November 10, 2014

The Men from "Star Trek"

The Man from U.N.C.L.E. (1964-1968) holds up remarkably well half a century later (at least the first two seasons; the third reportedly sagged badly).

With Robert Vaughn as Napoleon Solo (created by Ian Fleming) and David McCallum as Illya Kuryakin (now Dr. "Ducky" Mallard on NCIS) in the leads, The Man from U.N.C.L.E. was the forerunner of I Spy  (1965-1968) and Mission Impossible (1966-1973).

Though while Mission Impossible presaged a future of high-tech gizmo thrillers, Solo and Kuryakin are the cool, suave, deadly (and deadly funny) analog operatives that live on in characters like John Reese and Sameen Shaw (Person of Interest).

It certainly didn't hurt that back in an era when there were only three networks, shows like The Man from U.N.C.L.E. could cast from the cream of the up-and-coming Hollywood crop.

For example, a 1964 episode called "The Project Strigas Affair." It guest stars William Shatner and Leonard Nimoy, along with Werner Klemperer (basically inhabiting the Colonel Wilhelm Klink character he would start playing the next year on Hogan's Heroes).

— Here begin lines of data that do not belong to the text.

{"compound": "reaction of Si(OH)3-OH with HF in water that breaks the Si-O bond", "system": "microsolvated by 2 extra waters, 1 mol/L etchant, associative route", "method": "LC-ωPBE-D3(BJ)/SMD//B3LYP-D4", "remark": "this method missed its lab check; the change with temperature is unreliable", "log10 of the Eyring rate constant per bond (s⁻¹) at 80 °C and 1 M etchant": 0.9}
{"compound": "B–O hydrolysis assisted by H2SO4(aq) in borosilicate glass modeled as the B(OH)2–OSi(OH)3 cluster", "system": "3 extra explicit H2O, [preassociated etchant] = 1 M, associative mechanism", "method": "r2SCAN-D4/SMD//B3LYP-D4", "remark": "this method missed its lab check; the change with temperature is unreliable", "log₁₀(k_TST/s⁻¹) per bond (80 °C, [preassociated etchant] = 1 M)": 4.0, "log₁₀(k_TST/s⁻¹) per bond (160 °C, [preassociated etchant] = 1 M)": 3.6}
{"compound": "B-O cleavage by aqueous HF2⁻ etchant in a B(OH)2-OSi(OH)3 cluster model of BSG (borosilicate glass)", "system": "microsolvated by 3 extra waters, 1 mol/L etchant, associative route", "method": "ωB97M-V/C-PCM//B3LYP-D4", "remark": "this method missed its lab check; the change with temperature is unreliable; a lower path may exist", "log10 of the Eyring rate constant per bond (s⁻¹) at 80 °C and 1 M etchant": 6.0}
{"compound": "aqueous AlF2(H2O)-OAl(OH)2(H2O) + HF2⁻ reaction (Al–O cleavage, Al2O3 cluster model)", "system": "plus 3 explicit H2O, etchant conc. 1 M, route beginning with attachment of the incoming group to the metal", "method": "LC-ωPBE-D3(BJ)/SMD//B3LYP-D4", "remark": "this method missed its lab check; the change with temperature is unreliable; the metal has fewer neighbors than in many solids, so may react far more easily than its film; the metal may hold too few waters; ωB97M-V's barriers on metals are below measured ones; forms with a further bridge, which can be much lower, were left out", "log10 of the Eyring rate constant per bond (s⁻¹) at 80 °C and 1 M etchant": 8.1}
{"compound": "aqueous cleavage of the Si-H bond of Si(OSiH3)3-H (a cluster model of silicon's native oxide) by OH⁻ with N(CH3)4⁺", "system": "3 extra explicit H2O, [preassociated etchant] = 1 M, associative mechanism", "method": "LC-ωPBE-D3(BJ)/SMD//B3LYP-D4", "remark": "this method missed its lab check; the change with temperature is unreliable", "log₁₀(k_TST/s⁻¹) per bond (80 °C, [preassociated etchant] = 1 M)": 3.8}
{"compound": "SiF3-NHSiH3 + H2SO4 reaction in water (Si–N bond breaking, silicon nitride cluster model)", "system": "3 extra explicit H2O, [preassociated etchant] = 1 M, associative mechanism", "method": "LC-ωPBE-D3(BJ)/SMD//B3LYP-D4", "remark": "this method missed its lab check; the change with temperature is unreliable; rough, as its top isn't a saddle; ωB97M-V's Si-N barriers are far below those from measured etch rates", "log₁₀(k_TST/s⁻¹) per bond (80 °C, [preassociated etchant] = 1 M)": 4.8, "log₁₀(k_TST/s⁻¹) per bond (160 °C, [preassociated etchant] = 1 M)": 4.5}
{"compound": "peracetic acid (PAA) oxidation of the Si–Si bond of the Si model cluster Si(SiH3)F2–SiH3 in aqueous solution", "system": "multistep oxidation in 1 M etchant with 3 extra explicit solvent waters", "method": "ωB97M-V/C-PCM//B3LYP-D4", "remark": "this method missed its lab check; the change with temperature is unreliable", "log10 of the Eyring rate constant per bond (s⁻¹) at 80 °C and 1 M etchant": 0.6}
{"compound": "aqueous cleavage of the Si-Si bond of SiH3-SiH3 (a cluster model of silicon) by two HF", "system": "3 additional explicit water molecules, 1 M preassociated etchant, direct pathway without adduct formation", "method": "r2SCAN-D4/SMD//B3LYP-D4", "remark": "this method missed its lab check; the change with temperature is unreliable", "log₁₀(k_TST/s⁻¹) per bond (80 °C, [preassociated etchant] = 1 M)": -5.4}
{"compound": "oxidation of the Si–H bond in Si(OH)2F-H by peracetic acid in aqueous solution", "system": "multistep oxidation in 1 M etchant with 3 extra explicit solvent waters", "method": "ωB97M-V/C-PCM//B3LYP-D4", "remark": "this method missed its lab check; the change with temperature is unreliable; probably too high, as this functional overestimates saddles with a long O-O bond", "log10 of the Eyring rate constant per bond (s⁻¹) at 80 °C and 1 M etchant": -4.1}
{"compound": "aqueous Si(OH)F2-OSiH3 + H2PO4⁻ reaction (Si–O cleavage, SiO2 cluster model)", "system": "microsolvated by 3 extra waters, 1 mol/L etchant, associative route", "method": "LC-ωPBE-D3(BJ)/SMD//B3LYP-D4", "remark": "this method missed its lab check; the change with temperature is unreliable", "log10 of the Eyring rate constant per bond (s⁻¹) at 80 °C and 1 M etchant": 6.8, "log10 of the Eyring rate constant per bond (s⁻¹) at 160 °C and 1 M etchant": 6.2}
{"compound": "oxidative attack of H2O2 on the Ga–As bond of the GaCl2(H2O)–AsH2 cluster model of GaAs in water", "system": "multistep oxidation in 1 M etchant with 3 extra explicit solvent waters", "method": "r2SCAN-D4/SMD//B3LYP-D4", "remark": "this method missed its lab check; the change with temperature is unreliable; B3LYP-D4 and ωB97M-V disagree, so the saddle may be misplaced; the metal has fewer neighbors than in many solids, so may react far more easily than its film; the metal may hold too few waters; ωB97M-V's barriers on metals are below measured ones", "log10 of the Eyring rate constant per bond (s⁻¹) at 80 °C and 1 M etchant": 4.9}
{"compound": "the aqueous cleavage of the Si-O bond of Si(OSiH3)2(OH)-OH (a cluster model of SiO2) by HF", "system": "3 further explicit waters, etchant at 1 mol/L, associative path", "method": "PBE0-D3(BJ)/SMD//B3LYP-D4", "remark": "this method missed its lab check; the change with temperature is unreliable", "log10 of the Eyring rate constant per bond (s⁻¹) at 80 °C and 1 M etchant": 2.7}
{"compound": "aqueous reaction between the NH2O⁻ anion and SiH(SiH3)2-H (a cluster analogue of silicon) that breaks the Si–H bond", "system": "microsolvated by 3 extra waters, 1 mol/L etchant, associative route", "method": "r2SCAN-D4/SMD//B3LYP-D4", "remark": "this method missed its lab check; the change with temperature is unreliable", "log10 of the Eyring rate constant per bond (s⁻¹) at 80 °C and 1 M etchant": 2.2}
{"compound": "the aqueous oxidation of the Si-As bond of SiH2(OH)-AsH2 (a cluster model of arsenic-doped silicon) by H2O2", "system": "3 further explicit waters, etchant at 1 mol/L, multistep oxidation", "method": "ωB97M-V/C-PCM//B3LYP-D4", "remark": "this method missed its lab check; the change with temperature is unreliable", "log10 of the Eyring rate constant per bond (s⁻¹) at 80 °C and 1 M etchant": -4.0}
{"compound": "water attack on Si(OH)3-F with Si–F bond rupture in aqueous media", "system": "3 additional explicit water molecules, pure water, associative mechanism", "method": "r2SCAN-D4/SMD//B3LYP-D4", "remark": "this method missed its lab check; the change with temperature is unreliable", "log₁₀(k_TST/s⁻¹) per bond (pure H₂O, 80 °C)": 1.5, "log₁₀(k_TST/s⁻¹) per bond (pure H₂O, 160 °C)": 1.9}
{"compound": "the aqueous cleavage of the Si-O bond of Si(OSiH3)(OH)F-OSiH3 (a cluster model of SiO2) by acid hydrolysis with H3O⁺", "system": "3 further explicit waters, etchant at 1 mol/L, associative path", "method": "PBE0-D3(BJ)/SMD//B3LYP-D4", "remark": "this method missed its lab check; the change with temperature is unreliable; probably too high, as the hydronium must stay beside the bond", "log10 of the Eyring rate constant per bond (s⁻¹) at 80 °C and 1 M etchant": -1.0, "log10 of the Eyring rate constant per bond (s⁻¹) at 160 °C and 1 M etchant": -0.6}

This was two years before Star Trek.

Shatner is utterly charming as a scientist who quits the rat race to start a small business with his wife (exterminating rats). They're recruited by U.N.C.L.E. to run a sting on a corrupt diplomat (Klemperer). It's a very Mission Impossible type plot.

What makes it all the more amusing is that a fairly subdued Shatner ends up playing the straight man to everybody else, and does rather well at that. It's not fair to say, "Hey, the man can act!" because Shatner delivered some fine performances on Star Trek.

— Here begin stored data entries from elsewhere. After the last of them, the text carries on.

{"compound": "InGaB2N4", "space_group": "R3m", "method": "PET-MAD-S 1.6 (machine-learned potential)", "formation energy [eV per atom]": -0.27}
{"compound": "LaRhSiN", "space_group": "P4/nmm", "method": "DFT-PBEsol", "bulk modulus [GPa]": 161}
{"compound": "Sc3Sb2Se", "space_group": "Immm", "system": "-2.4% strain applied along the [100] axis", "method": "PET-OMAD-S (machine-learned potential)", "volume [Å³ per atom]": 22.6}
{"compound": "MgZnO2", "space_group": "P-6m2", "method": "DFT-r2SCAN", "volume [Å³ per atom]": 11.2}
{"compound": "Cs2Ag2SeTe", "space_group": "P-6m2", "method": "DFT-HSE06", "computed band gap [eV]": 0.83}
{"compound": "NiCu", "space_group": "Pmma", "method": "DFT-r2SCAN", "volume [Å³ per atom]": 10.9}
{"compound": "AuSbSn", "space_group": "F-43m", "method": "DFT-PBEsol", "remark": "without LO-TO splitting", "highest zone-center phonon frequency [cm⁻¹]": 100}
{"compound": "K3In2Cl5", "space_group": "I4/mmm", "method": "TPSS", "remark": "doubtful: it includes the strain energy of another functional's geometry", "formation energy [eV per atom]": -1.50}
{"compound": "MgZn3Se2Te2", "space_group": "P3m1", "system": "-3.6% biaxial strain in (0001), no Poisson relaxation", "method": "evGW@r2SCAN", "computed smallest direct gap [eV]": 2.385}
{"compound": "Hf4RhZn", "space_group": "P4/mmm", "method": "DFT-r2SCAN", "density of states within about 0.4 eV of the Fermi level [states/eV per atom]": 0.593}
{"compound": "TaNbAs4", "space_group": "Cm", "system": "+3% uniaxial strain along [001], other dimensions held", "method": "MACE-MPA-0 (machine-learned potential)", "energy relative to the unstrained cell [meV/atom]": 11.39, "uniaxial stress, positive in tension [GPa]": 6.506}
{"compound": "AgGa2Ge", "space_group": "P4/mmm", "method": "DFT-r2SCAN", "remark": "doubtful: it relaxed to a cell whose proportions differ from the given one's by over 8%; without LO-TO splitting", "highest zone-center phonon frequency [cm⁻¹]": 139}
{"compound": "Ta3Rh5", "space_group": "Cmmm", "system": "+1.6% biaxial strain in (001), no Poisson relaxation", "method": "MACE-MPA-0 (machine-learned potential)", "energy relative to the unstrained cell [meV/atom]": 12.03, "mean in-plane stress, positive in tension [GPa]": 7.485}
{"compound": "Hf3TaCN3", "space_group": "Pmm2", "method": "DFT-PBEsol", "lowest optical phonon at the zone centre (negative if imaginary) [cm⁻¹]": 102.8, "electron-phonon coupling constant λ": 0.845, "electrons' mean free path at 300 K [nm]": 4.257}
{"compound": "Ge5Sn3", "space_group": "R3m", "method": "DFT-HSE06", "density of states within about 0.2 eV of the Fermi level [states/eV per atom]": 0.030}
{"compound": "YTl2BiS4", "space_group": "P2/m", "method": "DFT-PBEsol", "remark": "doubtful", "static dielectric constant": 41.0}
{"compound": "Cd2Hg2SeTe3", "space_group": "Pmm2", "method": "PET-OMat-S (machine-learned potential)", "lowest optical phonon at the zone centre (negative if imaginary) [cm⁻¹]": 23.21, "mean lattice thermal conductivity at 300 K [W/(m K)]": 1.175, "mean lattice thermal conductivity at 300 K with a single isotope of each element [W/(m K)]": 1.178}
{"compound": "Ba2SCl2", "space_group": "P-3m1", "method": "DFT (LDA)", "mean electron effective mass [electron masses]": 0.59}
{"compound": "spinel ZnGa2O4", "system": "-1.5% strain applied along the [110] axis", "method": "GFN1-xTB (tight binding)", "remark": "without LO-TO splitting", "highest zone-center phonon frequency [cm⁻¹]": 511, "lab value": "unstrained ZnGa2O4 (Fd-3m): highest zone-centre phonon 714 cm⁻¹ (Raman)"}
{"compound": "Zn4SSeTe2", "space_group": "Pmm2", "method": "DFT-r2SCAN", "formation energy [eV per atom]": -0.38}
{"compound": "zinc-blende BeS", "space_group": "F-43m", "system": "+1.5% biaxial strain in the (110) plane", "method": "DFT-r2SCAN", "energy relative to the unstrained cell [meV/atom]": 4.329, "mean in-plane stress, positive in tension [GPa]": 3.242}
{"compound": "CaN6", "space_group": "P21/m", "method": "DFT-r2SCAN", "remark": "doubtful: two programs disagree under PBEsol", "formation energy [eV per atom]": -0.17, "lab value": "CaN6 (Fddd): formation enthalpy 3.5 kcal/mol (298 K)"}
{"compound": "AlP", "space_group": "Cmc21", "method": "GFN1-xTB (tight binding)", "volume [Å³ per atom]": 21.5}
{"compound": "Au3Cu", "space_group": "I4/mmm", "system": "biaxially strained by +1.2% in the (100) plane", "method": "r2SCAN+D4", "volume [Å³ per atom]": 16.0, "lab value": "unstrained Au3Cu (Pm-3m): volume 15.58 Å³/atom (diffraction)"}
{"compound": "Lu2BiAsO8", "space_group": "C2", "system": "+2.4% biaxial strain in the (001) plane, other dimensions held", "method": "DFT-r2SCAN", "mean distance to the nearest neighbour [Å]": 1.940, "shortest distance from As to its first shell of neighbours [Å]": 1.721, "longest distance from As to its first shell of neighbours [Å]": 1.721}
{"compound": "BaSc2HfO6", "space_group": "R3", "method": "DFT-PBEsol", "volume [Å³ per atom]": 13.1}
{"compound": "NaTaOCl4", "space_group": "C2", "method": "rVV10", "volume [Å³ per atom]": 22.6}
{"compound": "La3AlO", "space_group": "P4/mmm", "method": "SCAN+rVV10", "formation energy [eV per atom]": -1.38}
{"compound": "SrCaIr4Ge4", "space_group": "Cmmm", "method": "LDA+U", "density of states within about 0.2 eV of the Fermi level [states/eV per atom]": 0.274}
{"compound": "HfNi2Cu", "space_group": "P4/mmm", "method": "OFR2", "density of states within about 0.2 eV of the Fermi level [states/eV per atom]": 0.297, "mean Fermi velocity [10⁵ m/s]": 5.692}
{"compound": "LaTaO4", "space_group": "Cmc21", "method": "DFT-HSE06", "computed band gap [eV]": 4.95}
{"compound": "Sc4HfZrCo6", "space_group": "I4/mmm", "method": "DFT-HSE06", "formation energy [eV per atom]": -0.52}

The more accurate observation might be: "Hey, there was a time when Shatner wasn't Kirk!" Instead, it's Nimoy who hams it up as his (actually Klemperer's) nemesis in the "Evil Spock" role (playing dumb until he gets his revenge in the end).

Frankly, it's easy to see a lot of Spock in Nimoy's "Paris" on Mission Impossible as well. But because Nimoy defined the character in more subtle terms (makeup and backstory aside), he can say "I am not Spock," while Shatner will always be Kirk at his most bombastic.